MinkowskiEngine
MinkowskiEngine copied to clipboard
What is Voxel Size and how to choose the correct number?
In the semantic segmentation example indoor.py, line 138, there is a hyperparameter called voxel_size. The original number of 0.02, and I have tried different numbers for that. It looks like voxel_size has a significant affect on the model performance. So what is this number and how to choose a correct number for that?
Voxel size determines the resolution of the space.
Let's say that we have a 100m x 100m x 25m LIDAR scan. If we select voxel size to be
| voxel size | resolution |
|---|---|
| 1m | 100 x 100 x 25 |
| 50cm | 200 x 200 x 50 |
| 5cm | 2000 x 2000 x 500 |
The network can see all the details if you use small voxel size, but will be slower accordingly. This is the same for 2D cnns you are familiar with, high resolution images require more computation.
Similarly, you can't expect a 2D CNN trained on 100x100 images to work well on 10x10 images or 1000x1000 images at test time. You have to train with the specified resolution / voxel size to use that in the test.
Thanks for your explanation. I'm trying to understand this a bit more clearly:
def create_input_batch(batch, is_minknet, device="cuda", quantization_size=0.05):
if is_minknet:
print("pre", batch["coordinates"][:, 1:])

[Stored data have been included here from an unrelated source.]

Properties predicted by machine learning for possibly hypothetical materials (not calculations):

Task: estimate the ML-r2SCAN result for a Li8LaMgTi4Pd8(131) slab [C2/m, #12].
Answer: work function Φ 3.42 eV

Task: estimate the ML-r2SCAN+rVV10 result for Sr2ZrSe2S2 [P-1, #2] (T = 300 K).
Answer: lattice thermal conductivity κl in the absence of isotopic disorder 2.02 W/mK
Within ML-r2SCAN+rVV10, the Ca(111)–V-terminated 211 MAX-type V$_2$AlC(0001) interface (remark: this method failed a lab check) is found to have an interfacial cleavage energy of 2.27 J/m2.
the Pt(001)–Al-terminated 312 MAX-type Ti$_3$AlC$_2$(0001) interface was studied in ML-r2SCAN+rVV10 (remark: this method failed a lab check), where its interfacial cleavage energy equals 5.21 J/m2.
Within ML-r2SCAN+rVV10, NiAl(110) on CaTiO3(001) (orthorhombic perovskite structure) (remark: this method failed a lab check) is found to have an interfacial cleavage energy of 1.16 J/m2.
the Co(0001)–Si-terminated caesium chloride-type RuSi(111) interface was studied in ML-r2SCAN+rVV10 (remark: this method failed a lab check), where its interfacial cleavage energy equals 3.53 J/m2.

amorphous As58Se42
functional: ML-r²SCAN with HSE06's shift
remark: a learned potential made the glass; this method failed a lab check
predicted E_Tauc: 1.31 eV

RhSi (Pnma), (011) surface
functional: ML-RPBE
E_ads of COOH (RPBE): -0.77 eV

Nb7Li6 (C2/m, No. 12)
functional: ML-r2SCAN meta-GGA
predicted band gap E_g: 0.00 eV

orthorhombic Cr3C2(001)/cubic Na3OCl(100) contact
functional: ML-r²SCAN+rVV10 with HSE06 band edges
remark: this method failed a lab check
n-type barrier height: 0.13 eV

print("pre", batch["coordinates"][:, 1:].shape)
batch["coordinates"][:, 1:] = batch["coordinates"][:, 1:] / quantization_size
print('post', batch["coordinates"][:, 1:])

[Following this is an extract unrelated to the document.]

Output of a DFT surrogate for known or invented materials (not simulated directly)

When SrAg2Se2 (#141) is calculated with ML-r2SCAN (remark: without LO-TO splitting), the highest zone-center phonon is 224 cm-1.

print('post', batch["coordinates"][:, 1:].shape)
return ME.TensorField(
coordinates=batch["coordinates"],
features=batch["features"],
device=device,
)
else:
return batch["coordinates"].permute(0, 2, 1).to(device)
here is the output with quantization_size = 0.5
pre tensor([[ 0., 0., 0.],
[ 0., 0., 1.],
[ 0., 0., 2.],
...,
[49., 49., 47.],
[49., 49., 48.],
[49., 49., 49.]])
pre torch.Size([1000000, 3])
post tensor([[ 0., 0., 0.],
[ 0., 0., 2.],
[ 0., 0., 4.],
...,
[98., 98., 94.],
[98., 98., 96.],
[98., 98., 98.]])
post torch.Size([1000000, 3])
so voxel_size = 0.5 does not impact the num_points in a batch.

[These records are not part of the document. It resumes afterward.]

amorphous B0.7Al0.3O1.5 on monolayer WSe2
functional: ML-r2SCAN with hybrid band edges
remark: a learned potential made the glass; this method failed a lab check
CBO (B₀.₇Al₀.₃O₁.₅ relative to WSe₂): 2.3 eV

a-SiZrO₄/Ge heterojunction
functional: ML-r2SCAN with hybrid band edges
remark: a learned potential made the glass; this method failed a lab check
CBO (SiZrO₄ relative to Ge): 3.1 eV

a-Tm₀.₅Zn₀.₅O₀.₉₁N₀.₂₃/Ge heterojunction
functional: ML-r2SCAN with hybrid band edges
remark: a learned potential made the glass; this method failed a lab check; 4f levels left out
CBO (Tm₀.₅Zn₀.₅O₀.₉₁N₀.₂₃ relative to Ge): 1.3 eV

amorphous Ti0.9Zr0.1O2 on GaSb
functional: ML-r2SCAN with hybrid band edges
remark: a learned potential made the glass; this method failed a lab check
CBO (Ti₀.₉Zr₀.₁O₂ relative to GaSb): 0.8 eV

amorphous AlInSe3 on Ge
functional: ML-r2SCAN with hybrid band edges
remark: a learned potential made the glass; this method failed a lab check
CBO (AlInSe₃ relative to Ge): 1.2 eV

a-PTaO₅/Ge heterojunction
functional: ML-r2SCAN with hybrid band edges
remark: a learned potential made the glass; this method failed a lab check
CBO (PTaO₅ relative to Ge): 2.1 eV

a-HfN₂/AlGaAs₂ heterojunction
functional: ML-r2SCAN with hybrid band edges
remark: a learned potential made the glass; this method failed a lab check
CBO (HfN₂ relative to AlGaAs₂): 0.0 eV

a-Hf₀.₈Al₀.₂O₁.₉/Si heterojunction
functional: ML-r2SCAN with hybrid band edges, after melting in r2SCAN
remark: this method failed a lab check
CBO (Hf₀.₈Al₀.₂O₁.₉ relative to Si): 1.6 eV

amorphous Hf0.8Nd0.2O1.9 on 4H-SiC
functional: ML-r2SCAN with hybrid band edges
remark: a learned potential made the glass; this method failed a lab check; 4f levels left out
CBO (Hf₀.₈Nd₀.₂O₁.₉ relative to 4H-SiC): 0.7 eV

a-La₀.₅Sc₀.₅O₁.₂₉P₀.₁₄/4H-SiC heterojunction
functional: ML-r2SCAN with hybrid band edges
remark: a learned potential made the glass; this method failed a lab check
CBO (La₀.₅Sc₀.₅O₁.₂₉P₀.₁₄ relative to 4H-SiC): 0.4 eV

a-B₀.₉Y₀.₁O₁.₅/GaN heterojunction
functional: ML-r2SCAN with hybrid band edges
remark: a learned potential made the glass; this method failed a lab check
CBO (B₀.₉Y₀.₁O₁.₅ relative to GaN): 4.3 eV

a-Ti₀.₉Ga₀.₁O₁.₉₅/ML MoSe₂ heterojunction
functional: ML-r2SCAN with hybrid band edges
remark: a learned potential made the glass; this method failed a lab check
CBO (Ti₀.₉Ga₀.₁O₁.₉₅ relative to MoSe₂): 0.1 eV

But it has changed the coords from maximum (x,y,z) locations from 49,49,49 to 98,98,98.
It's confusing because before I had (8, 50x50x50) = 1000000 points and after quantization, I still have the same 1000000 points.
Does that mean that we are now sampling 1000000 points from high-resolution 3D data?
The reason you got the same number is because you used TensorField. This is a wrapper for continuous point cloud.
You can use .sparse() to convert TensorField to SparseTensor which will show you unique number of coordinates.